In a study of the map written by Lawrence Wroth in 1954, it was determined that the map acquired by the JCB was in fact a proof state, although the JCB map was printed on the same paper as the first edition of Du Val's map, indicating that Du Val acquired the plates in or before 1653 and thereafter printed a proof copy, before re-engraving the plate to include the additional information and details shown on the map from 1653 onwards.
After Champlain's return to Europe in the fall of 1616, it would appear that Champlain remained only briefly in Europe, returning to New France in early 1617. Burden speculates that upon his subsequent return to France, Champlain was involved in other matters and apparently made no attempt to complete the original versions of the map, which lay unfinished for nearly 40 years. Burden further speculates that the map may have come into Du Val's possession following his appointment as Geographer to the King in 1650, and that the original plate may have been in the possession of the King of France at the time Du Val acquired it.
The present example of the Champlain / Du Val map is state 5 of the map, according to Philip Burden's entry #309 in Mapping of North America. The states can be identified as follows:
- 1st State: Dated 1616 (proof state -- 1 known example at John Carter Brown Library)
- 2nd State: Dated 1653, with many other revisions
- 3rd State: Dated 1664. Du Val address is "l'sle du Palais," with the words "sur le grande Course de l'Eau" removed from the title and "Accadie ou Nou Ecosse" added in Nova Scotia
- 4th State: "ou Nou Ecosse" removed from "Accadie."
- 5th State: An Arctic Route dated 1665 is added. The site of Champlain's battle is noted. New Plymouth (N. Plymue" is replaced with Boston and the name Manthe (Manhattan) is added. Port Royal, Montreal and Quebec are added and "du Roy" is added to the title.
- 6th State: Dated 1677. Decorative Cartouche added. New address "au coin de la rue de Harlay."
All states of the map are scarce to rare on the market.
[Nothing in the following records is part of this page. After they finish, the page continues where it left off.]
Computed values

Compound & Space group & Case & Theory & Calculated electronic band gap [eV] & expt. \\
\hline
wurtzite CdTe & P63mc & (10-10) surface, 11.9 Å film & LDA & 1.11 & CdTe (P63mc): band gap 1.47 eV (film, UV-Vis absorption) \\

BaMnSn$_{2}$F$_{8}$ (P$\bar{1}$) | r²SCAN+U+rVV10 | center-to-center distance between adjacent layers in the bulk 5.95 angstrom | distance of closest approach between atoms of different layers 2.55 angstrom
BaCuIn$_{2}$ (Cmcm), V$_\text{Cu}^{×}$ defect, at the Cu-rich extreme | r2SCAN | formation energy of the unrelaxed defect 0.45 eV | change in total magnetization 0.0 μ_B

Pierre Duval (1618-1683) was a French geographer, cartographer, and publisher who worked in Abbeville and Paris during the seventeenth century. He was born in the former city, in northeast France, before moving to Paris. Duval was the nephew of the famous cartographer Nicolas Sanson, from whom he learned the mapmaker's art and skills. Both men worked at the royal court, having followed the royal request for artists to relocate to Paris. In addition to numerous maps and atlases, Du Val's opus also includes geography texts. He held the title of geographe ordinaire du roi from 1650 and died in 1683, when his wife and daughters took over his business.